> Exercise text:

*** Block opens ***

LKML Archive on lore.kernel.org
help / color / mirror / Atom feed
* [PATCH] improved locking performance in rt_run_flush()
@ 2007-05-12 16:36 Dave Johnson
  2007-05-14 10:04 ` David Miller
  0 siblings, 1 reply; 4+ messages in thread
From: Dave Johnson @ 2007-05-12 16:36 UTC (permalink / raw)
  To: linux-kernel, netdev


While testing adding/deleting large numbers of interfaces, I found
rt_run_flush() was the #1 cpu user in a kernel profile by far.

The below patch changes rt_run_flush() to only take each spinlock
protecting the rt_hash_table once instead of taking a spinlock for
every hash table bucket (and ending up taking the same small set 
of locks over and over).

Deleting 256 interfaces on a 4-way SMP system with 16K buckets reduced
overall cpu-time more than 50% and reduced wall-time about 33%.  I
suspect systems with large amounts of memory (and more buckets) will
see an even greater benefit.

*** Block closes ***

Answer these from the message on rt_run_flush() locking:
(a) What was being tested when rt_run_flush() turned out to be the top CPU user?
(b) How often does the patched rt_run_flush() take each spinlock protecting the rt_hash_table?
(c) By about how much did wall-time drop when 256 interfaces were deleted?

> Record set:
*** Block opens ***

-164, "desorption": {"log10_prefactor_per_second_at_250_C": 17.1, "arrhenius_activation_energy_eV_at_250_C": {"r²SCAN+rVV10": 0.8, "rev-vdW-DF2": 0.65, "optB88-vdW": 0.73, "HSE06-D3(BJ)": 0.69, "ωB97M-V": 0.74}, "log10_rate_constant_per_second": {"r²SCAN+rVV10": [7.5, 9.4, 10.6, 11.5], "rev-vdW-DF2": [9.4, 10.9, 11.9, 12.6], "optB88-vdW": [8.4, 10.1, 11.2, 12.0], "HSE06-D3(BJ)": [8.9, 10.5, 11.5, 12.3], "ωB97M-V": [8.3, 10.0, 11.1, 11.9], "spread": [1.9, 1.5, 1.3, 1.1]}}, "log10_share_of_sites_taken_if_it_did_not_react": {"r²SCAN+rVV10": [-2.8, -4.6, -5.9, -6.8], "rev-vdW-DF2": [-4.6, -6.1, -7.2, -7.9], "optB88-vdW": [-3.6, -5.3, -6.5, -7.3], "HSE06-D3(BJ)": [-4.1, -5.8, -6.8, -7.6], "ωB97M-V": [-3.5, -5.2, -6.4, -7.2], "spread": [1.8, 1.5, 1.3, 1.1]}}, "reactions": [{"equation": "C₄H₁₀O₃P* + H₂O → BuPO₃H₂ + OH*", "vibrations": "calculated", "over_its_transition_state_from_the_bound_molecule": {"log10_prefactor_per_second_at_250_C": 14.0, "arrhenius_activation_energy_eV_at_250_C": {"r²SCAN+rVV10": 0.9, "rev-vdW-DF2": 0.87, "optB88-vdW": 0.86, "HSE06-D3(BJ)": 0.97, "ωB97M-V": 0.89}, "log10_rate_constant_per_second": {"r²SCAN+rVV10": [3.2, 5.3, 6.7, 7.7], "rev-vdW-DF2": [3.7, 5.6, 7.0, 8.0], "optB88-vdW": [3.8, 5.7, 7.1, 8.0], "HSE06-D3(BJ)": [2.5, 4.7, 6.2, 7.3], "ωB97M-V": [3.5, 5.5, 6.8, 7.8], "spread": [1.3, 1.0, 0.9, 0.7]}}, "log10_reverse_rate_constant_per_second": {"r²SCAN+rVV10": [11.2, 11.6, 11.9, 12.1], "rev-vdW-DF2": [11.3, 11.7, 12.0, 12.2], "optB88-vdW": [11.5, 11.8, 12.1, 12.3], "HSE06-D3(BJ)": [11.1, 11.5, 11.8, 12.1], "ωB97M-V": [11.5, 11.9, 12.1, 12.3], "spread": [0.4, 0.4, 0.3, 0.2]}, "desorption_of_its_by_product": {"log10_prefactor_per_second_at_250_C": 21.3, "arrhenius_activation_energy_eV_at_250_C": {"r²SCAN+rVV10": 2.25, "rev-vdW-DF2": 1.92, "optB88-vdW": 2.28, "HSE06-D3(BJ)": 2.26, "ωB97M-V": 2.34}, "log10_rate_constant_per_second": {"r²SCAN+rVV10": [-5.4, -0.3, 3.2, 5.6], "rev-vdW-DF2": [-1.5, 2.9, 5.8, 7.9], "optB88-vdW": [-5.9, -0.7, 2.9, 5.4], "HSE06-D3(BJ)": [-5.6, -0.4, 3.1, 5.6], "ωB97M-V": [-6.5, -1.2, 2.4, 5.0], "spread": [5.0, 4.1, 3.4, 2.9]}}, "log10_chance_that_a_colliding_molecule_reacts_before_it_leaves": {"r²SCAN+rVV10": [-20.9, -16.0, -12.6, -10.2], "rev-vdW-DF2": [-18.5, -14.0, -11.0, -8.8], "optB88-vdW": [-22.0, -16.9, -13.4, -10.9], "HSE06-D3(BJ)": [-23.0, -17.7, -14.1, -11.5], "ωB97M-V": [-22.9, -17.6, -14.0, -11.4], "spread": [4.5, 3.7, 3.1, 2.7]}, "log10_rate_per_site_per_second": {"r²SCAN+rVV10": [-16.1, -11.2, -7.9, -5.6], "rev-vdW-DF2": [-13.7, -9.3, -6.3, -4.2], "optB88-vdW": [-17.2, -12.1, -8.7, -6.2], "HSE06-D3(BJ)": [-18.3, -13.0, -9.4, -6.8], "ωB97M-V": [-18.1, -12.9, -9.3, -6.7], "spread": [4.6, 3.7, 3.1, 2.6]}}]}, "notes_on_the_results": {"doubts": ["The layer is crowded, in that its weakest molecule gains 0.8 eV less than a lone one in r²SCAN+rVV10. Any one molecule's loss can relieve that, so a fast loss may only thin the layer.", "The face has rearranged under the bound molecule, in that 1 of its Hf–O bonds parted. The binding includes that, and no barrier to it was searched for."]}, "run_times": ["r²SCAN+rVV10 relaxation, with the learned potential PET-MAD choosing the steps, 5 runs (153 to 172 atoms): 91 to 301 s each on 16 vCPUs (AMD EPYC, Intel Xeon).", "r²SCAN+rVV10 single point, with a search for lower electronic states, 8 runs (153 to 172 atoms): 154 to 283 s each on 16 vCPUs (AMD EPYC).", "r²SCAN+rVV10 relaxation of a molecule in the DFT code, with the learned potential PET-MAD choosing the steps, 2 runs (3 to 19 atoms): 14 to 47 s each on 8 vCPUs (AMD EPYC, Intel Xeon).", "r²SCAN+rVV10 single point of a molecule in the DFT code, with a search for lower electronic states, 2 runs (3 to 19 atoms): 15 to 33 s each on 8 vCPUs (AMD EPYC).", "search for the step's paths with the learned potential PET-MAD and D3(BJ) (172 atoms): 17,731 s on 32 vCPUs (AMD EPYC).", "r²SCAN+rVV10 search for saddles and their ends in the DFT code, with the learned potential PET-MAD choosing the steps (172 atoms): 1,278 s on 16 vCPUs (AMD EPYC).", "anneals by molecular dynamics, and relaxations with a learned potential, and not DFT (153 atoms): 26 s on one shared H100.", "rev-vdW-DF2 single point of a molecule in the DFT code, with a search for lower electronic states, 2 runs (3 to 19 atoms): 9 to 32 s each on 8 vCPUs (AMD EPYC).", "optB88-vdW single point of a molecule in the DFT code, with a search for lower electronic states, 2 runs (3 to 19 atoms): 16 to 31 s each on 8 vCPUs (AMD EPYC).", "HSE06-D3(BJ) single point of a molecule in the DFT code, with a search for lower electronic states (3 atoms): 10 s on 8 vCPUs (AMD EPYC).", "ωB97M-V single point of a molecule in the DFT code, with a search for lower electronic states (3 atoms): 44 s on 8 vCPUs (AMD EPYC).", "HSE06-D3(BJ) single point of a molecule in the DFT code, with a search for lower electronic states (19 atoms): 9 s on one H200.", "ωB97M-V single point of a molecule in the DFT code, with a search for lower electronic states (19 atoms): 13 s on one H200.", "rev-vdW-DF2 single point, with a search for lower electronic states (169 atoms): 94 s on 16 vCPUs (AMD EPYC).", "optB88-vdW single point, with a search for lower electronic states (169 atoms): 110 s on 16 vCPUs (AMD EPYC).", "HSE06-D3(BJ) single point, with a search for lower electronic states (169 atoms): 24 s on one H200.", "ωB97M-V single point, with a search for lower electronic states (169 atoms): 77 s on one H200.", "rev-vdW-DF2 single points on 4 structures in the DFT code, with a search for lower electronic states (172 atoms): 503 s on 16 vCPUs (AMD EPYC).", "optB88-vdW single points on 4 structures in the DFT code, with a search for lower electronic states (172 atoms): 433 s on 16 vCPUs (AMD EPYC).", "HSE06-D3(BJ) single points on 4 structures in the DFT code, with a search for lower electronic states (172 atoms): 78 s on one H200.", "ωB97M-V single points on 4 structures in the DFT code, with a search for lower electronic states (172 atoms): 193 s on one H200.", "r²SCAN+rVV10 force constants by finite differences in the DFT code, 13 runs (153 to 172 atoms): 352 to 2,254 s each on 16 vCPUs (AMD EPYC, Intel Xeon).", "r²SCAN+rVV10 force constants by finite differences in the DFT code, 2 runs (3 to 19 atoms): 57 to 2,314 s each on 8 vCPUs (AMD EPYC, Intel Xeon)."]}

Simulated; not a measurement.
{"formula": "PtI4", "space_group": "Pbca", "property": "spin–orbit splittings at the band edges", "method": {"name": "r²SCAN with spin–orbit coupling", "program": "dft", "known_error": "In our tests on 11 semiconductors with no atom heavier than tellurium, r²SCAN's split-off energies were typically 5% under the measured ones (in Carrier and Wei, arXiv:cond-mat/0403409), while its gaps are usually too narrow, and its spin splittings have had only one test against measurement (Sakano et al., arXiv:1205.3005)."}, "notes": ["The bands, and so the gap, were made self-consistent with spin–orbit coupling, with no atom moved.", "The crystal has an inversion, which with time reversal keeps every level twofold, so no band's spins are split.", "The remaining notes are on the crystal's structure and ground state.", "With spin–orbit coupling a gap in r²SCAN+rVV10 is usually too narrow, so it needn't be nearer the real one than the gap without."], "caution": "The crystal's structure or ground state is in some doubt; see the notes after the results.", "values": {"r²SCAN_gap_without_the_coupling_eV": 0.85, "r²SCAN_gap_with_the_coupling_eV": 0.72, "valence_top_at": "Γ", "conduction_bottom_at": "Γ", "valence_spin_splitting_meV": 0, "valence_spin_splitting_coefficient_α_eV_Å": 0, "conduction_spin_splitting_meV": 0, "conduction_spin_splitting_coefficient_α_eV_Å": 0}, "structure": {"cell": {"a": 6.896, "b": 12.919, "c": 15.662}, "sites": [["Pt", "8c", 0.0905, 0.1675, 0.1886], ["I", "8c", 0.0634, 0.7107, 0.9327], ["I", "8c", 0.0875, 0.717, 0.6916], ["I", "8c", 0.2261, 0.55, 0.3165], ["I", "8c", 0.252, 0.545, 0.0709]], "relaxed_in": "r²SCAN+rVV10", "starting_structure": "a measured one from the Crystallography Open Database"}, "ground_state": {"method": "r²SCAN+rVV10", "program": "dft", "energy_above_hull_meV_per_atom": 0, "magnetic_order": "none"}, "notes_on_the_results": {"notes": ["Without the coupling, neither edge is a threefold level that lies clear of the other bands, so no split-off energy is given.", "The remaining notes are on the crystal's structure and ground state.", "Learned potentials relaxed some other structures of this formula and put them higher, and DFT didn't calculate them, so one may still be lower.", "The ground state's band edges weren't searched for again with spin–orbit coupling, so its gap with that may be too wide.", "In our tests on compounds of Rh, Ir, Pd, Pt or Au with oxygen or a halogen, so narrow a gap in r²SCAN+rVV10 was typically 45 to 65% narrower than HSE06's, which may itself be too wide."]}, "run_times": {"this_property": ["r²SCAN single point (40 atoms, 8 k-points): 62 s on 4 vCPUs (Intel Xeon).", "r²SCAN single point (40 atoms, 36 k-points): 72 s on 16 vCPUs (Intel Xeon).", "r²SCAN single point with band energies, 4 runs (40 atoms, 16 k-points): from 35 s (bands at 43 k-points) to 51 s (bands at 20 k-points) on 16 vCPUs, summing to 2.7 min.", "r²SCAN+SOC single point with band energies (40 atoms, 16 k-points, with a search for the band edges over many further k-points): 2.0 min on 16 vCPUs (Intel Xeon).", "Together these used 1.7 vCPU-hours."]}}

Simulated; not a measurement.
{"material": "amorphous Al₆₇Ba₂₃Si₁₀ oxide", "family": "silicate glasses and oxynitrides", "design": {"base": "Al", "second": "Si", "second_percent": 10, "third": "Ba", "third_percent": 23, "fourth": null, "fourth_percent": 0, "nitrogen": 0}, "nominal_atomic_percent": {"Al": 27.52, "Ba": 9.45, "O": 58.93, "Si": 4.11}, "method": "One cell of this glass, which learned potentials quenched from the melt and DFT then relaxed. One cell's values scatter about the glass's. Springs kept the hot anions from pairing. So fast a quench leaves more disorder than a real glass has, and the composition may really crystallise or unmix. VASP then calculated the cells in r²SCAN+rVV10 at one k-point, without spin. A cell counts as relaxed if no force is over 0.15 eV/Å. A learned potential proposes how the ions follow a strain or a field, and directions in which it slides are pinned. That can leave one cell's modulus a fifth too high. The moduli are Voigt's averages, an upper bound. Neighbours are counted within 1.32 times the cation's usual distance to its three nearest anions, and their means are over the cations. The mean bond length averages each kind of bond's median. The formation energy is from the elements' crystals and molecules, whose runs had their own cutoff and k-meshes, with no correction. The electrons' responses are plain r²SCAN's. The spectrum is of independent electrons on a finer mesh, with the empty bands raised by HSE06's shift. Tauc's line is fitted where α is 30,000 to 200,000 per cm, and no gap is given where it ends well below the cells' lowest transitions. The index is at 633 nm, from ε∞ in a finite field, with that spectrum's dispersion.", "check_against_measurements": {"summary": "Against measurements on dense films and bulk glasses of oxides and oxynitrides, this method's mean error, and its root-mean-square error in a change, were: density 1% low and 5% (45 cases); Young's modulus 18% low and 21% (29 cases); index 1% high and 3% (34 cases); dielectric constant κ 3% low and 37% (76 cases); Tauc gap 13% low and 23% (31 cases, and 1 with no value). Over amorphous materials of all sorts, they were 1% high and 2% for 50 bond lengths, and 1% high and 13% for 53 coordination numbers. No formation energy or thermal conductivity was compared.", "properties": {"density": {"bar": "met", "least_change_taken_as_resolved": "12%"}, "Young's modulus": {"bar": "missed, with an error in a change of 21% (23% among films), against a bar of 11% and 64% for predicting no change", "least_change_taken_as_resolved": "26%"}, "refractive index": {"bar": "missed, with an error in a change of 4.1% among films, against a bar of 3.5% and 19% for predicting no change", "least_change_taken_as_resolved": "7%"}, "dielectric constant κ": {"bar": "missed, with an error in a change of 37% (45% among films), against a bar of 15% and 90% for predicting no change", "least_change_taken_as_resolved": "45%"}, "Tauc gap": {"bar": "missed, with an error in a change of 23%, against a bar of 9% and 39% for predicting no change", "least_change_taken_as_resolved": "26%"}, "mean bond length": {"bar": "missed, with an error in a change of 2.7% among films, against a bar of 2% and 22% for predicting no change", "least_change_taken_as_resolved": "4%"}, "mean coordination number": {"bar": "missed, with an error in a change of 13% (15% among films), against a bar of 10% and 69% for predicting no change", "least_change_taken_as_resolved": "17%"}}}, "atoms_in_the_cell": {"Al": 28, "Ba": 10, "O": 60, "Si": 4}, "density_g_per_cm3": 3.613, "youngs_modulus_gpa": 69.344, "mean_coordination": 5.048, "mean_bond_length_angstrom": 2.18, "formation_energy_ev_per_atom": -3.231, "bulk_modulus_gpa": 53.072, "shear_modulus_gpa": 27.04, "failures": [], "structure_from_the_learned_potential": {"cubic_cell_side_angstrom": 11.399, "positions_angstrom": {"Al": [[10.914, 6.725, 8.09], [9.582, 1.465, 5.961], [2.311, 6.021, 1.57], [1.452, 8.536, 7.815], [7.769, 7.793, 9.932], [4.82, 3.369, 8.335], [1.168, 6.074, 5.661], [9.634, 6.87, 5.403], [2.727, 10.951, 0.574], [3.622, 3.042, 5.427], [8.74, 6.94, 1.208], [8.43, 9.857, 0.525], [7.681, 1.939, 3.583], [10.02, 9.835, 8.98], [3.786, 9.881, 9.316], [3.138, 1.525, 10.036], [5.181, 5.59, 6.536], [7.243, 3.134, 6.64], [10.162, 2.787, 3.073], [10.029, 0.987, 1.211], [5.544, 9.296, 0.294], [0.576, 3.157, 5.421], [3.97, 5.795, 4.009], [10.937, 5.465, 2.91], [7.049, 5.264, 4.272], [3.463, 8.184, 5.599], [6.147, 8.345, 7.437], [3.356, 8.852, 2.523]], "Ba": [[2.164, 2.691, 2.3], [11.136, 9.189, 3.08], [2.003, 4.666, 9.023], [5.237, 5.837, 0.105], [2.187, 0.433, 6.681], [6.582, 8.693, 3.655], [6.253, 0.257, 7.662], [9.029, 4.206, 9.524], [6.027, 1.53, 0.668], [0.624, 7.722, 11.097]], "O": [[3.636, 5.229, 2.42], [7.192, 3.723, 3.183], [4.002, 8.866, 4.141], [4.878, 8.505, 1.686], [4.076, 4.712, 5.408], [11.221, 6.521, 4.536], [8.213, 8.536, 1.615], [11.281, 1.713, 6.132], [0.945, 5.049, 1.956], [3.927, 2.526, 7.065], [4.019, 10.011, 11.081], [4.467, 2.322, 4.033], [9.579, 4.253, 2.128], [11.22, 1.613, 2.329], [4.902, 7.398, 6.501], [8.439, 6.255, 4.358], [9.739, 6.225, 6.99], [4.113, 2.962, 9.876], [9.791, 10.678, 1.213], [11.122, 8.508, 8.492], [1.158, 11.055, 11.189], [8.86, 10.094, 7.768], [1.098, 4.498, 6.376], [2.379, 8.862, 9.203], [11.153, 5.759, 9.482], [7.32, 7.427, 8.307], [8.631, 6.57, 10.863], [3.621, 0.215, 8.964], [8.624, 1.785, 2.016], [11.102, 11.188, 9.046], [2.072, 7.699, 2.093], [5.64, 6.264, 4.074], [8.917, 11.253, 5.529], [10.346, 6.885, 1.928], [3.368, 1.179, 0.367], [2.538, 10.36, 2.165], [1.127, 6.894, 7.253], [10.505, 1.489, 10.984], [5.18, 9.458, 8.368], [2.086, 2.461, 4.893], [8.945, 9.236, 10.289], [9.17, 2.253, 4.43], [7.053, 9.341, 6.199], [1.417, 1.818, 9.666], [2.282, 9.191, 6.435], [4.673, 5.097, 8.127], [2.634, 6.016, 11.25], [6.809, 10.558, 0.38], [6.387, 0.732, 3.262], [11.209, 3.884, 3.995], [6.729, 4.725, 6.006], [9.531, 8.682, 5.408], [8.776, 2.487, 7.124], [6.705, 1.988, 5.346], [2.657, 6.716, 4.909], [6.241, 8.046, 10.738], [7.506, 5.844, 1.863], [7.42, 3.711, 0.379], [6.483, 2.913, 8.209], [4.812, 0.089, 5.524]], "Si": [[5.45, 1.153, 4.554], [0.329, 0.702, 10.232], [8.642, 9.803, 6.207], [7.958, 4.287, 1.773]]}}, "structure_relaxed_by_dft": {"cubic_cell_side_angstrom": 11.373, "positions_angstrom": {"Al": [[10.864, 6.683, 8.056], [9.579, 1.477, 5.968], [2.343, 5.984, 1.537], [1.428, 8.506, 7.803], [7.757, 7.762, 9.884], [4.83, 3.368, 8.354], [1.153, 6.066, 5.637], [9.61, 6.875, 5.344], [2.691, 10.912, 0.58], [3.631, 3.042, 5.435], [8.692, 6.929, 1.185], [8.388, 9.854, 0.499], [7.684, 1.937, 3.631], [10.0, 9.806, 8.954], [3.754, 9.859, 9.299], [3.128, 1.535, 10.029], [5.186, 5.587, 6.546], [7.267, 3.156, 6.673], [10.138, 2.793, 3.057], [10.003, 0.986, 1.212], [5.532, 9.28, 0.273], [0.585, 3.151, 5.385], [3.962, 5.766, 4.006], [10.919, 5.472, 2.868], [7.027, 5.247, 4.27], [3.448, 8.166, 5.588], [6.116, 8.342, 7.406], [3.356, 8.832, 2.515]], "Ba": [[2.151, 2.705, 2.285], [11.19, 9.171, 3.024], [2.01, 4.635, 8.95], [5.25, 5.752, 11.302], [2.201, 0.429, 6.667], [6.575, 8.646, 3.638], [6.275, 0.255, 7.722], [9.101, 4.033, 9.604], [5.939, 1.537, 0.814], [0.561, 7.589, 11.078]], "O": [[3.611, 5.156, 2.431], [7.173, 3.712, 3.188], [3.985, 8.86, 4.136], [4.881, 8.53, 1.687], [4.079, 4.709, 5.428], [11.201, 6.525, 4.491], [8.151, 8.525, 1.571], [11.283, 1.7, 6.098], [0.916, 5.071, 1.856], [3.904, 2.553, 7.091], [3.99, 9.988, 11.06], [4.5, 2.312, 4.056], [9.548, 4.258, 2.115], [11.2, 1.611, 2.321], [4.879, 7.383, 6.485], [8.418, 6.242, 4.307], [9.719, 6.211, 6.918], [4.116, 2.967, 9.894], [9.756, 10.657, 1.197], [11.075, 8.464, 8.477], [1.119, 11.047, 11.182], [8.857, 10.087, 7.732], [1.084, 4.489, 6.35], [2.348, 8.84, 9.195], [11.124, 5.702, 9.438], [7.295, 7.421, 8.259], [8.62, 6.542, 10.817], [3.605, 0.224, 8.96], [8.622, 1.792, 2.055], [11.063, 11.177, 9.02], [2.095, 7.659, 2.07], [5.624, 6.247, 4.07], [8.881, 11.263, 5.502], [10.298, 6.895, 1.911], [3.33, 1.171, 0.382], [2.489, 10.323, 2.174], [1.11, 6.868, 7.235], [10.457, 1.52, 10.951], [5.142, 9.438, 8.344], [2.105, 2.471, 4.867], [8.911, 9.215, 10.25], [9.175, 2.31, 4.456], [7.024, 9.343, 6.182], [1.406, 1.834, 9.651], [2.244, 9.16, 6.413], [4.697, 5.099, 8.15], [2.669, 5.969, 11.189], [6.777, 10.575, 0.317], [6.414, 0.696, 3.33], [11.227, 3.891, 3.941], [6.73, 4.723, 6.01], [9.499, 8.685, 5.358], [8.802, 2.502, 7.153], [6.724, 1.995, 5.388], [2.647, 6.693, 4.895], [6.234, 8.024, 10.7], [7.455, 5.827, 1.818], [7.379, 3.661, 0.38], [6.491, 2.913, 8.23], [4.807, 0.105, 5.601]], "Si": [[5.468, 1.143, 4.611], [0.314, 0.717, 10.207], [8.613, 9.803, 6.17], [7.921, 4.272, 1.767]]}}, "run_times": ["melt and quench on the learned potential PET-MAD-S 1.6 (with VASP's single points, to correct its pressure), 6 runs (100 to 103 atoms): 5,590 to 9,407 s each on 4 vCPUs (AMD EPYC).", "r²SCAN+rVV10 relaxation in VASP, 6 runs (100 to 103 atoms): 386 to 1,497 s each on 16 vCPUs (AMD EPYC, Intel Xeon).", "r²SCAN response to a field in VASP, 4 runs (100 to 103 atoms): 986 to 1,421 s each on 16 vCPUs (AMD EPYC, Intel Xeon).", "r²SCAN+rVV10 force constants in VASP, 4 runs (100 to 103 atoms): 567 to 692 s each on 16 vCPUs (AMD EPYC, Intel Xeon).", "r²SCAN+rVV10 elastic constants in VASP, 6 runs (100 to 103 atoms): 801 to 1,133 s each on 16 vCPUs (AMD EPYC, Intel Xeon).", "HSE06 levels in VASP, 4 runs (100 to 103 atoms): 134 to 257 s each on 16 vCPUs (AMD EPYC, Intel Xeon).", "r²SCAN optical spectrum in VASP, 4 runs (100 to 103 atoms): 571 to 704 s each on 16 vCPUs (AMD EPYC, Intel Xeon)."]}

*** Block closes ***

> Answer to this task:
(a) Adding/deleting large numbers of interfaces
(b) Only once
(c) About 33%